_THINGS TO DO_
1. Using the page on YouTube4Commons.sh, explain in one or two sentences what the command `chmod +x YouTube4Commons.sh` is for during installation.
2. According to the page on YouTube4Commons.sh, how many characters should `youtube-id` consist of?

User:Gone Postal/Youtube4Commons.sh

From Wikimedia Commons, the free media repository
Jump to navigation Jump to search

This tool allows the user to download a video from YouTube in a way that is ready to be uploaded to Commons. It creates two files: the video in a VP8/9 format or in Ogg-Theora format and a text file with the wikitext information.

Installation[edit]

You will need the following tools already installed:

  • youtube-dl
  • ffmpeg2theora

After that simply copy the code from #Code and paste it into a text file, that should be called `YouTube4Commons.sh`. And you will need to place that file into a directory searched by PATH and make it executable with `chmod +x YouTube4Commons.sh`.

Running[edit]

Go into a directory where you want your files to be downloaded and type in a command prompt:

 YouTube4Commons.sh youtube-id

Where `youtube-id` is the part of the URL on a YouTube video after ?v=, it should consist of 11 characters (letters, numbers, and symbol -).

Code[edit]

#!/bin/bash

DO_DOWNLOAD="true"

if [ "${1}" = "--download" ]
then
	shift
elif [ "${1}" = "--no-download" ]
then
	DO_DOWNLOAD="false"
	shift
fi

videoId="${1}"

_EXTRACTED ENTRIES_
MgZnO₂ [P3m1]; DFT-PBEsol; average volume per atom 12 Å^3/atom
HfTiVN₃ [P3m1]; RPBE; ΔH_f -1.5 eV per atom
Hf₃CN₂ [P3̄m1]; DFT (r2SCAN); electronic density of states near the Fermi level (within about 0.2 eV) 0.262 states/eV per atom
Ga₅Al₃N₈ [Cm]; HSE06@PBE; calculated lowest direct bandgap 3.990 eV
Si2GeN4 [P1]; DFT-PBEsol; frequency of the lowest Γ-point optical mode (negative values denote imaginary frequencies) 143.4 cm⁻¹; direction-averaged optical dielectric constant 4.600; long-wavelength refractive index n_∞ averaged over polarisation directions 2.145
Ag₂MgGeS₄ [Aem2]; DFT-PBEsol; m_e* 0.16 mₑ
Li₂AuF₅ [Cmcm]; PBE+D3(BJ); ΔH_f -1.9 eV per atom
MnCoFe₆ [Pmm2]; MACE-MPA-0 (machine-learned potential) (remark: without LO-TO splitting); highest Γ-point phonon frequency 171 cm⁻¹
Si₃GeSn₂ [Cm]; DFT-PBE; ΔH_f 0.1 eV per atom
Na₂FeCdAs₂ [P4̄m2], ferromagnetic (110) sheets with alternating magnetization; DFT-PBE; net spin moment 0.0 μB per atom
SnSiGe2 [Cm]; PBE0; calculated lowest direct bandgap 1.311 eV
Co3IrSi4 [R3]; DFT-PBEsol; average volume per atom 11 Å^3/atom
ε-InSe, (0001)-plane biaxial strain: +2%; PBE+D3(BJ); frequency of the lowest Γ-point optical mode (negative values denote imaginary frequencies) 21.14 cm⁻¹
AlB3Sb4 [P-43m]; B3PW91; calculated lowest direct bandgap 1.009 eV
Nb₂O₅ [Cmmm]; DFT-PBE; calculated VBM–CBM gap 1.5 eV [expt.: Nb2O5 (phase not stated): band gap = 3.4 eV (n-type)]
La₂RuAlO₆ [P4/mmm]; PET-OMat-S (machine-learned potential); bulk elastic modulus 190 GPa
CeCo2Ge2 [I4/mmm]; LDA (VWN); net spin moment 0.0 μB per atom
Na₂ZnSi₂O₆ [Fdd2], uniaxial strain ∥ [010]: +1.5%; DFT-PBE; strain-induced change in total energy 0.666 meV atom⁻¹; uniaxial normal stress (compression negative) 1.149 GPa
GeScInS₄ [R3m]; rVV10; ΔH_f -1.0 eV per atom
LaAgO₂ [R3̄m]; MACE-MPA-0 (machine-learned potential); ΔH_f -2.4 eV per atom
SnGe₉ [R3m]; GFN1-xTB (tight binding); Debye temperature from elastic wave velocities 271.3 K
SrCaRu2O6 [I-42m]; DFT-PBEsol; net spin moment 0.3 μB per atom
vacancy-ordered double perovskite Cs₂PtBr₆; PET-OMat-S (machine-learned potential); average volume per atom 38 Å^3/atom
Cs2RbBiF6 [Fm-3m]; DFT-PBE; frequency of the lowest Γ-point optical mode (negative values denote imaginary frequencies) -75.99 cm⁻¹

* * *

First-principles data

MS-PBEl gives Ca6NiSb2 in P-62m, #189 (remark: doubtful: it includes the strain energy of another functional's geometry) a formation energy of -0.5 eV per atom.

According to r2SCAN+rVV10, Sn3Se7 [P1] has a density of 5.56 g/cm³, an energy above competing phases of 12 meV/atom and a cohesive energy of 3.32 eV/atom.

_ANSWERS TO THE EXERCISES_
1. The command makes the text file `YouTube4Commons.sh`, into which the code has been pasted, executable.

2. It should consist of 11 characters.